That’s right I had one of those days. I was deleting a user and accidentally deleted an OU containing every user at work. Needless to say everyone’s access to all our internal systems ceased immediately. after mashing my keyboard and mashing CTRL-Z (UNDO) which doesn’t exist in active directory users and computers, which I knew I just mashed it anyway whilst yelling a few colorful words at my monitors. Anyway I was left with the task of restoring all our users. Luckily I had the active directory directory restore mode password. Anyway, rebooted into active directory restore mode. and the desktop would come up after the login prompt and successful authentication.

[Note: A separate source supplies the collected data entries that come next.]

Neural-network predictions for materials that may not exist:

ML-r2SCAN run on amorphous SiO2/HfO2 interface modified by an oxide layer of 75 at.% Gd and 25 at.% Tc on a cation basis (remark: a learned potential made the glass; this method failed a lab check; the HfO2 is largely crystalline) finished: change in threshold voltage = -0.374 V
ML-r2SCAN run on Tl6SCl4 (P4/mnc) finished: r2SCAN electronic dielectric constant = 5.90
ML-r2SCAN+rVV10 run on CaMoO4(112) with a Ni(111) overlayer (remark: this method failed a lab check) finished: W_sep = 0.95 J/m^2
ML-r2SCAN+rVV10 run on Pt2GeSe6 (C2/m) finished: shear modulus μ = 25.2 GPa
ML-r2SCAN with HSE06 band edges run on TaNi2Ga on Ge(110) (remark: this method failed a lab check) finished: n-SBH = 0.48 eV
ML-PBEsol run on B2 Ca1 In1 O6 (R-3, rhombohedral) finished: compression modulus = 107 GPa
ML-r2SCAN+rVV10 with HSE06 band edges run on hexagonal CdS(11-20) deposited on tetragonal Bi2O2Te(103) finished: band offset VBM(CdS) − VBM(Bi2O2Te) = -1.27 eV
ML-HSE06 run on ordered CuIn0.5Al0.5Te2 (I-4, tetragonal), Mg_In center (remark: further charges may be stable) finished: ε(0/-1) − Ev = 0.04 eV
ML-r2SCAN run on SiTc2Ru2Au (P63/mmc) finished: Drude plasma energy ħΩ_p = 4.31 eV
ML-HSE06 + spin-orbit coupling run on GaAs0.5Sb0.5/InAs0.3125P0.6875 heterojunction on a (001) InP substrate (remark: this method failed a lab check) finished: band offset CBM(InAs0.3125P0.6875) − CBM(GaAs0.5Sb0.5) = -0.31 eV
ML-r2SCAN+U and HSE06 run on gallium aluminum iron fluoride (GaAlFeF6) (P4/ncc, tetragonal) finished: static dielectric constant κ = 14.4
ML-r2SCAN run on InBi/Si(111) Schottky contact finished: specific interfacial energy = 0.57 J/m^2
ML-r2SCAN run on Ni5Hg4Ru5C3O3 (R-3m) finished: compression modulus = 166 GPa
ML-r2SCAN run on In1 N3 Pt2 Ti6 V3 (P4/mmm, tetragonal) finished: predicted band gap Eg = 0.00 eV
ML-r2SCAN+rVV10 with HSE06 band edges run on single-layer Bi2Te3/V(110) (remark: this method failed a lab check) finished: n-SBH = -0.60 eV
ML-r2SCAN+rVV10 run on TaN-terminated ε-TaN-structured TaN(11−21) with a Ta(110) overlayer (remark: this method failed a lab check) finished: W_sep = 3.96 J/m^2
ML-r2SCAN run on Ba1 Ca1 Ge1 S4 (P21/m, monoclinic) finished: electron band mass = 0.85 m_0
ML-r2SCAN run on manganese rhodium nitride (Mn3RhN) (Pm-3m, cubic), (111) surface plane finished: work function = 4.78 eV
ML-r2SCAN run on yttrium ruthenium antimonide (Y2Ru3Sb5) (Ibam, orthorhombic) finished: Drude plasma energy ħΩ_p = 2.03 eV
ML-r2SCAN run on Be2SiO4 (P21/m), (111) surface finished: E_vac − E_VBM = 7.49 eV
ML-r2SCAN+rVV10 with HSE06 band edges run on corundum-structured In2O3(01−12) with a Cu(001) overlayer finished: n-SBH = -0.09 eV
ML-r2SCAN run on lithium silicide (LiSi) (P21/m, monoclinic), (10-2) surface plane finished: work function = 3.32 eV
ML-r2SCAN run on V-Pd-Cu compound VPd5Cu2 (I4/mmm, tetragonal) finished: predicted band gap Eg = 0.00 eV
ML-r2SCAN run on Ti2PtBe2 (P4/mbm) finished: Drude plasma energy ħΩ_p = 2.95 eV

Estimates from a network trained on simulations for materials that may not exist (not calculations)

[ML-r2SCAN+rVV10] Sb16Se3 [R-3m]: absorptive part of the interband relative permittivity at 5 eV = 4.07
[ML-DFT (r2SCAN)] yttrium tin sulfide (YSn4S4) [P63/m, no. 176]: worst-axis ρ0λ = 205 ×10⁻¹⁶ Ω m²
[ML-r2SCAN+rVV10] Pu2Fe2I [P63/mmc]: average sound speed v_avg = 1.73 km s⁻¹
[ML-DFT (r2SCAN)] intermetallic AgZn4Ga [F-43m, no. 216]: absorptive part of the interband relative permittivity at 1.25 eV = 72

# Neural-network predictions (not first-principles results)

Mg5Sn6Hg10S21 (C2, #5); ML-DFT (r2SCAN); estimated band gap in the presence of spin-orbit coupling 1.1 eV
Co4PdAl5 (P4/mmm, #123); ML-DFT (r2SCAN); interband part of Im ε(ω) at a photon energy of 1 eV 25
MoNi16Si15 (Ia-3, #206); ML-DFT (r2SCAN); electronic DOS g(E_F) 0.27 per eV per atom
Hf2Pd5Fe (Pbam); ML-DFT (r2SCAN); lowest plasmon energy 11 eV
Si5Pd6In (P2/m, #10); ML-DFT (r2SCAN); total magnetic moment per atom 0.00 μ_B/atom
Rb3AuSe2 (R-3c); ML-r2SCAN+rVV10; effective mass of conduction electrons within the a–b plane 0.5 mₑ
Ti2Ga5Co3F28 (P-43m); ML-r2SCAN+U; density-of-states mass m_d* for holes 26 mₑ
Ca2MnSb2 (Cmc21); ML-r2SCAN and r2SCAN+rVV10; sub-gap reflectivity R 0.27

Within ML-r2SCAN+rVV10, the CoPd3Te8 (40-1) surface in C2/m, no. 12 is found to have a WF of 4.95 eV.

According to ML-HSE06, CsRbSe3 in Cmc21, No. 36 has a predicted electronic band gap of 1.70 eV.

According to ML-HSE06, Si2SbMo5O21 in P1, No. 1 has a predicted electronic band gap of 1.49 eV.

According to ML-HSE06, NaLiZn3Ge3As4S4 in P-4 has a predicted electronic band gap of 1.66 eV.

According to ML-HSE06, Na2BaP2O7 in P-1, No. 2 has a predicted electronic band gap of 6.80 eV.

According to ML-HSE06, FeGaGe2 in I4/mmm has a predicted electronic band gap of 0.00 eV.

At the ML-HSE06 level, Ga5Cr7O17 in Cmcm shows a predicted electronic band gap of 2.15 eV.

At the ML-HSE06 level, Sc3Ga2Cl15 in Pnn2, No. 34 shows a predicted electronic band gap of 4.96 eV.

At the ML-HSE06 level, Sc2NSb in P-1, No. 2 shows a predicted electronic band gap of 0.00 eV.

According to ML-HSE06, TiMnSi4 in P2, No. 3 has a predicted electronic band gap of 0.00 eV.

At the ML-HSE06 level, Au5Pd in Pmmn, No. 59 shows a predicted electronic band gap of 0.00 eV.

At the ML-DD-r2SCANH with spin-orbit coupling level, PbC6P2H18Cl4 in P21/c, No. 14 shows a predicted electronic band gap of 4.84 eV.

According to ML-GW (G₀W₀@HSE06), Ga3MoN3 in Cmcm, No. 63 has a predicted electronic band gap of 0.15 eV.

Estimates, from a fitted model

# ML-estimated Young's modulus [gigapascals]; ML-estimated thermal conductivity [W/m·K]
PtB2 | 242 41
TmS4Al8 | 93 14
Au2S3 | 37.0 3.1
Ti2Ta3C4N | 494 30
Mn5Si0.63P0.37B2 | 277 9
NdIn0.46Sc0.54O3 | 193 3.1
Ta7Rh6 | 258 19
Gd2Te2O7 | 100 1.8
IrSeO4 | 93 4.5
CrIrCo | 383 33
Nb1.51Fe1.49 | 215 15
SrAg0.47Ge3.53 | 77 12
Ti0.65Ta0.1034Zr0.0066Nb0.24C | 488 27
Ti3GeN2 | 312 15
Ti3Si0.54Ge0.46C2 | 319 31
Ti0.885Cr0.112O0.0014S0.0004 | 109 10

Estimates, from a fitted model

ML-estimated Poisson's ratio
Si8N6O7 = 0.22
GdCo0.072Ni0.648Bi1.91 = 0.31
Gd2SrFe2O7 = 0.30
YH3CN3 = 0.34
Mn2.36Fe0.57Ir0.03Pt1.04 = 0.28
HfBr2 (hafnium(II) bromide) = 0.25
Ti2SiC = 0.21
TaTiW = 0.33
HfN0.705P0.235 = 0.26
NdS0.48Te0.48 = 0.28
F2 = 0.27
Sr2LiHgO2 = 0.26
CaHo2Al2O7 = 0.24
In4Ni3 = 0.30
La0.17Ho2.83NbO7 = 0.27
Eu0.3Ca0.7 = 0.27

Compound	Space group	System	Functional	Remark	Result
zinc(II) oxide	P63mc	N_{O}	ML-PBE0	further charges may be stable	E(0/-1) - E_VBM 1.77 eV
RbB5O8	P21/c	(011) surface, from the bulk band edges	ML-r2SCAN	-	ionisation energy 7.76 eV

FUCK! anyway I was able to hit ctrl-alt-delete and get into task manager, and disable the exchange services, next reboot to AD restore mode was successful. We were running Backup Exec 11d. Which I couldn’t start as Domain Auth doesn’t work in AD restore mode. Changed the services to login as local administrator and backup exec was up and running. Restored the OU using backup exec.
ran ntdsutil
authoritative restore
restore subtree “OU=Staff Accounts,DC=domainname,DC=local
quit
quit
Rebooted and the OU was still missing. At this point I was starting to think I’d have to recreate all the accounts and reattach the mailboxes.
Anyway so I figured I’d attempt it again, same result.
So I restored the whole system state.
ran ntdsutil
authoritative restore
restore database
quit
quit
Rebooted, the server came up, the OU had returned.!!! WOHOO!
anyway finished the day up at the pub. as you do.